_Problem_
Return exactly the lines of the records below, starting at the line that contains "NbMo3SSe7 (Pm), relaxed in rev-vdW-DF2" and ending at the line that contains "NbMo3SSe7 (Pm), relaxed in vdW-DF2", with both of those lines kept.
'''
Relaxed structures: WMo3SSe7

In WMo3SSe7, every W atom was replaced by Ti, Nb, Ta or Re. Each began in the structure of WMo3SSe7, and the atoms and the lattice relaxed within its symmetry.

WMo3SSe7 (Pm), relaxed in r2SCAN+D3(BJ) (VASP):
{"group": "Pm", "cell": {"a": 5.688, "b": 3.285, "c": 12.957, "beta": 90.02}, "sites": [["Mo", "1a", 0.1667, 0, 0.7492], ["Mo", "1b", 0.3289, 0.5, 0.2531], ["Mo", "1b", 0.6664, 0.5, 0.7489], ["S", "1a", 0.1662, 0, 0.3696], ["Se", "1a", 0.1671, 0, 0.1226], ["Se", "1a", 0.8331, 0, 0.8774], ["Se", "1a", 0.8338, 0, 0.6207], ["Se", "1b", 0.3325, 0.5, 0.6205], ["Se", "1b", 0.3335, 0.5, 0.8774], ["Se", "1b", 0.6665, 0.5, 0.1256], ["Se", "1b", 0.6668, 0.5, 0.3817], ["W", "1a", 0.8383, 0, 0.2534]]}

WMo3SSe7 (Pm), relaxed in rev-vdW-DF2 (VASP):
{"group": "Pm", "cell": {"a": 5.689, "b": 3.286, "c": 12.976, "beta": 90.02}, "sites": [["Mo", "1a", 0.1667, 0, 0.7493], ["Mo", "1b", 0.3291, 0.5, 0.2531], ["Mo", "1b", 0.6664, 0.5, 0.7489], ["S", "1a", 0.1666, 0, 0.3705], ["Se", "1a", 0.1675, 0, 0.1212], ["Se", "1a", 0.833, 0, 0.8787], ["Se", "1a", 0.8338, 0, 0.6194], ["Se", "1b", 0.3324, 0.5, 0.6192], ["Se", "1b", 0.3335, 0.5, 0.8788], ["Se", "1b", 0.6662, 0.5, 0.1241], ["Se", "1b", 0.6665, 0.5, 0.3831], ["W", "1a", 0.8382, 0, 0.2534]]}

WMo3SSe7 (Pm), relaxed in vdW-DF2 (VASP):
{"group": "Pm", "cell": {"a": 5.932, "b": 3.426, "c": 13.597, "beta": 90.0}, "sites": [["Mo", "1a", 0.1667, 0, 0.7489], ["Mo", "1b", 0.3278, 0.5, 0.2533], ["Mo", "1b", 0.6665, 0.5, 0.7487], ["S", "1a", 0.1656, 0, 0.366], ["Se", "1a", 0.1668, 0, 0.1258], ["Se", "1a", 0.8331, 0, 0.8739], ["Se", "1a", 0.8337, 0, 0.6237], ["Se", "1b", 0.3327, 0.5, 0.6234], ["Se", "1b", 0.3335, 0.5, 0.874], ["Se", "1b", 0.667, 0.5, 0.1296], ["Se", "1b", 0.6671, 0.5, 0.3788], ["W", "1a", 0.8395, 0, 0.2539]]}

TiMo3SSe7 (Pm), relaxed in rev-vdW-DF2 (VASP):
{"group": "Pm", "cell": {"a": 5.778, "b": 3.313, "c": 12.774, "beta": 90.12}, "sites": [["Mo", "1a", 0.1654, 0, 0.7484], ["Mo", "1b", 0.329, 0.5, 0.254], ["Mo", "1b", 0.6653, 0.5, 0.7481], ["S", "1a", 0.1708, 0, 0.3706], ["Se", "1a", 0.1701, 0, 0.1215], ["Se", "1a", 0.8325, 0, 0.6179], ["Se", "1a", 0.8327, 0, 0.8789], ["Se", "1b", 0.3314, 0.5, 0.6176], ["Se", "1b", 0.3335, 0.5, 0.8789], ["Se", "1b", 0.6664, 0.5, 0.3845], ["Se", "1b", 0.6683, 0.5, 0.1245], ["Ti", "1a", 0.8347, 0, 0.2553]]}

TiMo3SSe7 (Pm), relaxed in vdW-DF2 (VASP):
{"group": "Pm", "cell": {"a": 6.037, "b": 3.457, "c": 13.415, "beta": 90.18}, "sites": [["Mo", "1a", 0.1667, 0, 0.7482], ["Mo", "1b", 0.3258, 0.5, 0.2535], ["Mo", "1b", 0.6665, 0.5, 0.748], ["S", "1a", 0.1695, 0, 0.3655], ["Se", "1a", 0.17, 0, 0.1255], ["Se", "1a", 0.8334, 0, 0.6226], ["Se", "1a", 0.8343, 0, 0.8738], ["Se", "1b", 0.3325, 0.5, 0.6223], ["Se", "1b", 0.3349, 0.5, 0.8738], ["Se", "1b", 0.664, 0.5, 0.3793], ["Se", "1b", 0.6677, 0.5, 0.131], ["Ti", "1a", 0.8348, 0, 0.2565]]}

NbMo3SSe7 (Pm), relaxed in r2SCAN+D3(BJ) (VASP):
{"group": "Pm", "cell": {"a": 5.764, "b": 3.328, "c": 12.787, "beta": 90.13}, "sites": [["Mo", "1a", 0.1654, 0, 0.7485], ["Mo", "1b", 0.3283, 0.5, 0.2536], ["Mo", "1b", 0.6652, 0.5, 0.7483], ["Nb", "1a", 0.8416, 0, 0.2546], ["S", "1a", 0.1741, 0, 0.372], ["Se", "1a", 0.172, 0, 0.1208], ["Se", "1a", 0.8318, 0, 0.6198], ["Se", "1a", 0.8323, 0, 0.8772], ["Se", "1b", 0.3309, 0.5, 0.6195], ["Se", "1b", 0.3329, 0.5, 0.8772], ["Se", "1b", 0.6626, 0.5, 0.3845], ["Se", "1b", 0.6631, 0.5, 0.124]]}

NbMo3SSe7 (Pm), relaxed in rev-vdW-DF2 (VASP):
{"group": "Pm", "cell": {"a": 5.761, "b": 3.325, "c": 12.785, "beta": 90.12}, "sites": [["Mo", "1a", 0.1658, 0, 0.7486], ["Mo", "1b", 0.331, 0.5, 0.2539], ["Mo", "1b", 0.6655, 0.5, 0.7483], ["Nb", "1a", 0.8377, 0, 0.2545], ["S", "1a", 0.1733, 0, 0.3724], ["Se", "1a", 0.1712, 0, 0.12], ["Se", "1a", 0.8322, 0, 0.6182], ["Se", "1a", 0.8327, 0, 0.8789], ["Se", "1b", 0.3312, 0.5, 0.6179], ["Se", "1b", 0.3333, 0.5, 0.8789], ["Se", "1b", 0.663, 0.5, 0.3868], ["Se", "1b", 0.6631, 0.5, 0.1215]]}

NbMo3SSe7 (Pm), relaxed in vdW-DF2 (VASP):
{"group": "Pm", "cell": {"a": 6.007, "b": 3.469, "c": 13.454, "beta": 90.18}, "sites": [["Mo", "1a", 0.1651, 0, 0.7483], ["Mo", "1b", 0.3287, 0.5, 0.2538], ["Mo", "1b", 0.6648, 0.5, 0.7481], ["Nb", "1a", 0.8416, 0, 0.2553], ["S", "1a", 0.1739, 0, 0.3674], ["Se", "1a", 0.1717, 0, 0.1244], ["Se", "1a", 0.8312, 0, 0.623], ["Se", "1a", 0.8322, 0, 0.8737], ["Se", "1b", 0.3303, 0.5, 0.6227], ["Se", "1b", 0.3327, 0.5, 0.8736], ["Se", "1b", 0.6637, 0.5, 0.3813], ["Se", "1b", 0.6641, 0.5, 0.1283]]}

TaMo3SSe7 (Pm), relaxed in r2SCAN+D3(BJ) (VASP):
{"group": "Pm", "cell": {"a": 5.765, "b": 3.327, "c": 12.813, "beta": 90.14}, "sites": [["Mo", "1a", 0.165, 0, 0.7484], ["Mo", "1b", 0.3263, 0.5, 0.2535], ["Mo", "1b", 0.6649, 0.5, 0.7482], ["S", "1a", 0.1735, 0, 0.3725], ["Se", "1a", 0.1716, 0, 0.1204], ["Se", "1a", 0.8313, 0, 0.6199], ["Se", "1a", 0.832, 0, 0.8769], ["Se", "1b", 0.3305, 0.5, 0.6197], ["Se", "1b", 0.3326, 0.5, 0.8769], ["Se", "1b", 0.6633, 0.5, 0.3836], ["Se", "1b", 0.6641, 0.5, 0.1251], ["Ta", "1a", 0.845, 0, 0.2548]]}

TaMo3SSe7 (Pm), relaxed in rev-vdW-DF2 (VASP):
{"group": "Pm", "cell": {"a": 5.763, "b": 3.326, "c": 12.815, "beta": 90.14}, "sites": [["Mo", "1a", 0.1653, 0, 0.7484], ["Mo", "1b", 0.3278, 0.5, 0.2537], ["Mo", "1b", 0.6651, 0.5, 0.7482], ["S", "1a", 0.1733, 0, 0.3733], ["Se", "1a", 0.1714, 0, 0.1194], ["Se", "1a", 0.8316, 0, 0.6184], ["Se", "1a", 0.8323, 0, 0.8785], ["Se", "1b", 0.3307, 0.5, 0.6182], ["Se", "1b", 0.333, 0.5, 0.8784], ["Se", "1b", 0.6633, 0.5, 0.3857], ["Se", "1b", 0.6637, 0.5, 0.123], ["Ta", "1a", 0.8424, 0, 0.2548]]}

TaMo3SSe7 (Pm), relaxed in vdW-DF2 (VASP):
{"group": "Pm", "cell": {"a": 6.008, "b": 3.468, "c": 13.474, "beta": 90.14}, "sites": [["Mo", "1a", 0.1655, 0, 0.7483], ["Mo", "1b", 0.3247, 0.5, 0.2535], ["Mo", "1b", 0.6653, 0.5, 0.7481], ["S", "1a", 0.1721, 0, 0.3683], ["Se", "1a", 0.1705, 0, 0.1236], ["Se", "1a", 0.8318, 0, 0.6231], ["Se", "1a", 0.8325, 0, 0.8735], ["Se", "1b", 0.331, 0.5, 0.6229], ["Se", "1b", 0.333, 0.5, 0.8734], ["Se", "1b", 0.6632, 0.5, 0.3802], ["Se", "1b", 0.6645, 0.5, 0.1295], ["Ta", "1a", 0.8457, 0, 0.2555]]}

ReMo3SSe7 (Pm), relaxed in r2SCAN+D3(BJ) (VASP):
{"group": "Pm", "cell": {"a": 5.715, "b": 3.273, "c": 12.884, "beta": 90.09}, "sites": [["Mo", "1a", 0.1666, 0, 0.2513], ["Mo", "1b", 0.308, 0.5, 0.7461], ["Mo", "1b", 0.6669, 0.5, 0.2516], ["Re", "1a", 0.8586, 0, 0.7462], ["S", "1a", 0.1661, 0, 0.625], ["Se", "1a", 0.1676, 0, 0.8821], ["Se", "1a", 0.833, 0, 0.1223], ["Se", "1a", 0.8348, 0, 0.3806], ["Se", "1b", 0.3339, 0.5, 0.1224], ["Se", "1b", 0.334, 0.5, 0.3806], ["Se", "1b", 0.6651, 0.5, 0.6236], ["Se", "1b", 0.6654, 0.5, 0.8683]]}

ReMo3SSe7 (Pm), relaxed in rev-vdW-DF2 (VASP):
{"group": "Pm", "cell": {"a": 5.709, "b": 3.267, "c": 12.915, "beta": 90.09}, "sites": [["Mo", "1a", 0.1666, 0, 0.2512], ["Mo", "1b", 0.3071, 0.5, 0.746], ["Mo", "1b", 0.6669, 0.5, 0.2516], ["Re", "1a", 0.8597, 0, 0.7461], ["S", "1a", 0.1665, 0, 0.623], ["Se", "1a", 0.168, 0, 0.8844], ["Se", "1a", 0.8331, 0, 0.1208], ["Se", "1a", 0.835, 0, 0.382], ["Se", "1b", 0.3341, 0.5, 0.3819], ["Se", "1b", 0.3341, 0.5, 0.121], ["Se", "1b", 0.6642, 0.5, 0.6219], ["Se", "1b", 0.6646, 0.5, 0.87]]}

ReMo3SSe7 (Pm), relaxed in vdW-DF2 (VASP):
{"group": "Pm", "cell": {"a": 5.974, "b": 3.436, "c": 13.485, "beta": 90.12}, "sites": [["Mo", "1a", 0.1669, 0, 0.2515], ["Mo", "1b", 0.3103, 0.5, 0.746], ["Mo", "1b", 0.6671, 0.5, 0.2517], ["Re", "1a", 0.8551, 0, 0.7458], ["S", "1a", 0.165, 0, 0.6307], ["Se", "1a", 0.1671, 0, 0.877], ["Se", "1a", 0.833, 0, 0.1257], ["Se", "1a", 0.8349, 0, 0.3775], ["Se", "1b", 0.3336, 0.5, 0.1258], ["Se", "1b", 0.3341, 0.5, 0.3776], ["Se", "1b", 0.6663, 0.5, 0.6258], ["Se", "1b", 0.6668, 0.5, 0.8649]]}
'''
_Response box_
NbMo3SSe7 (Pm), relaxed in rev-vdW-DF2 (VASP):
{"group": "Pm", "cell": {"a": 5.761, "b": 3.325, "c": 12.785, "beta": 90.12}, "sites": [["Mo", "1a", 0.1658, 0, 0.7486], ["Mo", "1b", 0.331, 0.5, 0.2539], ["Mo", "1b", 0.6655, 0.5, 0.7483], ["Nb", "1a", 0.8377, 0, 0.2545], ["S", "1a", 0.1733, 0, 0.3724], ["Se", "1a", 0.1712, 0, 0.12], ["Se", "1a", 0.8322, 0, 0.6182], ["Se", "1a", 0.8327, 0, 0.8789], ["Se", "1b", 0.3312, 0.5, 0.6179], ["Se", "1b", 0.3333, 0.5, 0.8789], ["Se", "1b", 0.663, 0.5, 0.3868], ["Se", "1b", 0.6631, 0.5, 0.1215]]}

NbMo3SSe7 (Pm), relaxed in vdW-DF2 (VASP):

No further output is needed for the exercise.